The ride is a rollercoaster totally in the dark, and you basically get assailed from all sides by flying monkeys, threatening groups of Kidds, people randomly trying to kiss you, the booming voice of Doctor Gregory, and trippy misty sections where your dreams and nightmares project around you. Um, and it’s called Dark Dreams.
Rec us a book on writing craft, would ya?:
My favourite book on writing is really a book about all forms of creativity, or all ways of being an artist. It’s called Art and Fear by David Bayles and Ted Orland, who are both photographers. It took me a long time to feel I had the right to call myself a writer, and now sometimes I like to challenge myself by considering myself an artist (even though part of me thinks it’s a pretentious thing to claim!) The book talks about how difficult the creative process is, and how fear and anxiety and roadblocks are all perfectly normal thing to experience. It is so, so heartening and affirming to read.
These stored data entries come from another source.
Relaxed structures from a DFT study of one Pt atom on free-standing pristine monolayer 1H-MoS2, at 4% biaxial tension

They can include metastable forms and reference structures, such as a clean host or a free molecule. Learned potentials proposed many of the starting structures, and made any amorphous part.

A slab (Mo27PtS54), relaxed in r2SCAN+rVV10:
82
Lattice="14.8468 8.5718 0 -14.8468 8.5718 0 0 0 17" pbc="T T F"
S -1.65 0.952 6.001
S -6.602 3.811 5.989
S -3.305 3.825 5.979
S 0.003 3.825 5.978
S 3.301 3.811 5.988
S 6.598 3.81 5.989
S -11.547 6.666 5.992
S -8.249 6.667 5.99
S -4.951 6.672 5.989
S -1.651 6.668 5.992
S 1.65 6.672 5.988
S 4.948 6.667 5.989
S 8.246 6.666 5.99
S -13.182 9.52 5.978
S -9.893 9.522 5.988
S -6.599 9.524 5.99
S -3.3 9.524 5.99
S -0.001 9.524 5.99
S 3.298 9.524 5.99
S 6.592 9.523 5.988
S 9.881 9.52 5.978
S -4.953 12.378 5.988
S -1.65 12.379 5.989
S 1.653 12.378 5.989
S 4.948 12.382 5.99
S -3.311 15.227 5.978
S 0.011 15.227 5.979
Mo -3.328 1.92 7.488
Mo 0.027 1.92 7.488
Mo -8.25 4.763 7.508
Mo -4.95 4.768 7.505
Mo -1.65 4.761 7.508
Mo 1.648 4.768 7.504
Mo 4.949 4.762 7.507
Mo 8.247 4.761 7.508
Mo -13.199 7.62 7.507
Mo -9.897 7.619 7.509
Mo -6.6 7.62 7.508
Mo -3.301 7.62 7.509
Mo 0 7.62 7.509
Mo 3.299 7.62 7.508
Mo 6.596 7.619 7.508
Mo 9.898 7.62 7.507
Mo -11.543 10.473 7.504
Mo -8.248 10.477 7.508
Mo -4.95 10.476 7.508
Mo -1.65 10.475 7.508
Mo 1.649 10.476 7.509
Mo 4.947 10.477 7.508
Mo 8.242 10.473 7.505
Mo -3.305 13.331 7.505
Mo 0.005 13.331 7.505
Mo 3.299 13.333 7.509
Mo -1.65 16.16 7.488
S -1.65 0.953 8.97
S 1.649 0.958 9.022
S -6.599 3.809 9.023
S -3.306 3.806 9.022
S 0.005 3.806 9.022
S 3.298 3.809 9.022
S 6.598 3.81 9.026
S -11.55 6.668 9.026
S -8.249 6.666 9.027
S -4.95 6.669 9.027
S -1.651 6.664 9.026
S 1.649 6.668 9.026
S 4.948 6.666 9.026
S 8.249 6.668 9.025
S -9.897 9.524 9.026
S -6.599 9.524 9.027
S -3.299 9.524 9.027
S -0.001 9.524 9.027
S 3.299 9.524 9.027
S 6.596 9.523 9.026
S 9.897 9.53 9.021
S -4.951 12.38 9.026
S -1.65 12.382 9.023
S 1.65 12.38 9.027
S 4.949 12.382 9.027
S -3.295 15.236 9.022
S -0.006 15.236 9.022
Pt -1.649 0.957 11.022

A slab (Mo27PtS54), relaxed in r2SCAN+rVV10:
82
Lattice="14.8468 8.5718 0 -14.8468 8.5718 0 0 0 17" pbc="T T F"
S -3.303 3.8 6.412
S 3.301 3.8 6.412
S -8.251 6.657 6.393
S -4.951 6.654 6.394
S -1.653 6.655 6.398
S 1.651 6.655 6.398
S 4.949 6.654 6.395
S 8.249 6.657 6.393
S -9.898 9.515 6.398
S -6.599 9.512 6.389
S -3.3 9.514 6.389
S -0.001 9.511 6.392
S 3.298 9.514 6.389
S 6.597 9.512 6.389
S 9.896 9.515 6.398
S -8.25 12.372 6.395
S -4.951 12.37 6.389
S -1.649 12.37 6.394
S 1.647 12.37 6.394
S 4.949 12.37 6.389
S 8.248 12.372 6.395
S -3.299 15.225 6.398
S -0.001 15.224 6.412
S 3.297 15.225 6.398
S -1.637 0.949 6.454
S 1.634 0.949 6.454
S -0.001 3.782 6.453
Mo -4.957 4.754 7.921
Mo -1.67 4.77 7.934
Mo 1.667 4.77 7.934
Mo 4.954 4.755 7.921
Mo -9.896 7.606 7.916
Mo -6.6 7.609 7.91
Mo -3.303 7.615 7.911
Mo -0.001 7.611 7.915
Mo 3.301 7.615 7.911
Mo 6.598 7.609 7.91
Mo 9.894 7.606 7.916
Mo -11.523 10.472 7.935
Mo -8.242 10.464 7.912
Mo -4.95 10.465 7.907
Mo -1.652 10.464 7.91
Mo 1.65 10.464 7.91
Mo 4.948 10.465 7.907
Mo 8.24 10.464 7.912
Mo 11.52 10.472 7.935
Mo -6.599 13.322 7.91
Mo -3.305 13.316 7.912
Mo -0.001 13.314 7.921
Mo 3.303 13.316 7.912
Mo 6.597 13.322 7.91
Mo -1.658 16.153 7.935
Mo 1.656 16.153 7.935
Mo -0.001 1.893 7.96
S -3.315 3.807 9.446
S 3.313 3.807 9.447
S -8.246 6.654 9.429
S -4.954 6.663 9.432
S -1.661 6.68 9.439
S 1.658 6.68 9.439
S 4.952 6.663 9.432
S 8.244 6.654 9.429
S -9.873 9.509 9.439
S -6.594 9.513 9.428
S -3.303 9.518 9.428
S -0.001 9.516 9.429
S 3.301 9.518 9.428
S 6.592 9.513 9.428
S 9.871 9.509 9.439
S -8.241 12.37 9.432
S -4.953 12.365 9.428
S -1.655 12.362 9.432
S 1.653 12.362 9.432
S 4.951 12.365 9.428
S 8.239 12.37 9.432
S -3.317 15.207 9.439
S -0.001 15.21 9.446
S 3.315 15.207 9.439
S -0.001 3.924 9.521
S -13.09 9.449 9.522
S 13.087 9.449 9.522
Pt -0.001 1.892 10.611

A slab (Mo27PtS54), relaxed in r2SCAN+rVV10:
82
Lattice="14.8468 8.5718 0 -14.8468 8.5718 0 0 0 17" pbc="T T F"
S -3.249 3.988 6.916
S 7.942 6.489 6.904
S -11.33 6.585 6.94
S -1.583 1.131 6.973
S 3.284 3.821 6.982
S 0.058 3.95 6.955
S 11.191 6.546 6.954
S -8.14 6.602 6.969
S 4.852 6.642 6.972
S -4.906 6.692 6.976
S 1.642 6.739 6.967
S -1.615 6.756 6.975
S 10.004 9.415 7.041
S -9.864 9.456 6.982
S -6.604 9.475 6.971
S 3.335 9.529 6.974
S 6.626 9.491 6.981
S -13.083 9.556 7
S -3.294 9.55 6.982
S 0.017 9.585 6.984
S -8.346 12.277 6.971
S -5.053 12.3 6.981
S 1.752 12.348 6.966
S 5.042 12.334 6.979
S 8.322 12.323 6.983
S -1.653 12.428 7.002
S 0.28 15.168 7.013
Mo 0.125 2.13 8.499
Mo -3.242 2.24 8.5
Mo -8.154 4.712 8.5
Mo 4.898 4.734 8.5
Mo -4.898 4.798 8.5
Mo -1.605 4.871 8.5
Mo 1.659 4.855 8.5
Mo 9.438 7.318 8.5
Mo -12.847 7.546 8.499
Mo -9.766 7.535 8.5
Mo -6.553 7.594 8.5
Mo 3.27 7.642 8.5
Mo 6.476 7.563 8.5
Mo -3.27 7.661 8.5
Mo 0.018 7.692 8.5
Mo 11.743 8.267 8.499
Mo -8.259 10.401 8.5
Mo -4.99 10.431 8.5
Mo 4.998 10.446 8.5
Mo 8.284 10.422 8.5
Mo -11.488 10.479 8.5
Mo -1.65 10.516 8.5
Mo 1.711 10.483 8.5
Mo -6.757 13.222 8.5
Mo -3.434 13.248 8.5
Mo 0.12 13.227 8.499
Mo 3.419 13.293 8.499
Pt -0.636 16.651 8.499
S -1.582 1.13 10.026
S 3.284 3.821 10.018
S 0.058 3.95 10.045
S 11.192 6.547 10.045
S -8.141 6.602 10.031
S 4.852 6.642 10.028
S -4.906 6.692 10.023
S 1.642 6.739 10.033
S -1.615 6.756 10.025
S 10.004 9.415 9.959
S -9.864 9.456 10.017
S -6.604 9.475 10.029
S 3.335 9.529 10.026
S 6.626 9.492 10.018
S -13.083 9.556 9.999
S -3.294 9.551 10.017
S 0.017 9.586 10.015
S -8.346 12.277 10.029
S -5.053 12.3 10.019
S 1.752 12.349 10.033
S 5.042 12.334 10.02
S 8.322 12.323 10.016
S -1.653 12.428 9.996
S 0.28 15.168 9.985
S -3.249 3.988 10.083
S 7.942 6.489 10.096
S -11.331 6.585 10.059

A slab (Mo27PtS54), relaxed in r2SCAN+rVV10:
82
Lattice="14.8468 8.5718 0 -14.8468 8.5718 0 0 0 17" pbc="T T F"
S -6.61 3.815 6.605
S -3.3 3.817 6.633
S 3.298 3.817 6.632
S 6.608 3.815 6.605
S -8.264 6.673 6.617
S -4.955 6.671 6.599
S -1.649 6.651 6.617
S 1.647 6.651 6.617
S 4.953 6.671 6.599
S 8.262 6.673 6.617
S -9.893 9.52 6.632
S -6.594 9.527 6.599
S -3.301 9.518 6.599
S -0.001 9.512 6.605
S 3.299 9.518 6.599
S 6.592 9.527 6.599
S 9.891 9.52 6.633
S -4.938 12.391 6.617
S -1.657 12.378 6.632
S 1.655 12.378 6.632
S 4.936 12.391 6.617
S -0.001 3.776 6.69
S -11.578 6.684 6.69
S 11.575 6.684 6.69
S -1.629 0.94 6.796
S 1.627 0.94 6.795
S -0.001 15.264 6.795
Mo -8.252 4.764 8.129
Mo -4.966 4.779 8.127
Mo 4.964 4.779 8.127
Mo 8.25 4.764 8.129
Mo -6.598 7.624 8.121
Mo -3.305 7.618 8.121
Mo -0.001 7.616 8.129
Mo 3.303 7.618 8.121
Mo 6.596 7.624 8.121
Mo -8.227 10.482 8.127
Mo -4.947 10.473 8.121
Mo -1.657 10.455 8.127
Mo 1.655 10.455 8.127
Mo 4.944 10.473 8.121
Mo 8.225 10.482 8.127
Mo -3.356 1.937 8.165
Mo 3.354 1.937 8.165
Mo -1.657 4.777 8.166
Mo 1.655 4.777 8.166
Mo -9.883 7.618 8.166
Mo 9.88 7.618 8.166
Mo -3.31 13.321 8.166
Mo -0.001 13.27 8.165
Mo 3.308 13.321 8.166
Mo -0.001 1.966 8.305
Mo -13.146 7.589 8.305
Mo 13.143 7.588 8.305
S -6.611 3.816 9.645
S 6.609 3.816 9.645
S -4.958 6.679 9.642
S 4.956 6.679 9.641
S -6.585 9.525 9.641
S -3.307 9.511 9.641
S -0.001 9.511 9.645
S 3.305 9.511 9.641
S 6.583 9.525 9.642
S -3.344 3.857 9.667
S -0.001 3.893 9.733
S 3.342 3.858 9.667
S -11.477 6.626 9.733
S 11.474 6.625 9.733
S -8.225 6.662 9.657
S -1.659 6.691 9.657
S 1.656 6.691 9.657
S 8.223 6.662 9.657
S -9.835 9.538 9.667
S 9.833 9.538 9.667
S -1.67 12.32 9.667
S 1.668 12.319 9.667
S -4.967 12.363 9.657
S 4.965 12.363 9.657
S -1.88 1.085 9.876
S 1.878 1.085 9.875
S -0.002 14.974 9.876
Pt -0.002 0 10.401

Okay –three hot books you would run in to save if your house was burning:
Coraline by Neil Gaiman; Alice’s Adventures in Wonderland by Lewis Carroll (I have a very beautiful hardcover edition illustrated by Iassen Ghiuselev – two of his illustrations adorn my arms! One from Alice and one from Pinocchio) and Hideous Kinky by Esther Freud. Clearly I like to read about young minds encountering unfamiliar worlds.
Why write for teenagers? Why not adults, or little munchkins?:
Actually, I think I’ll end up writing for all of those age groups eventually, as I have a few ideas lined up at the moment (they currently run: middle grade/YA/picture book/adult). I feel really in touch with my eleven-year-old and fifteen-year-old selves, so that covers my novels Iris and the Tiger and This is Shyness/Queen of the Night. I have adored reading YA as an adult for maybe 15 years now. When I started writing This is Shyness I was in my late 20s, so I was close enough, and far enough, from my teen years to feel I could write the story. The teen years are so heartfelt and passionate, so tumultuous and liminal and formative – who wouldn’t want to write for teens?!
~ Leanne, thanks for coming to visit!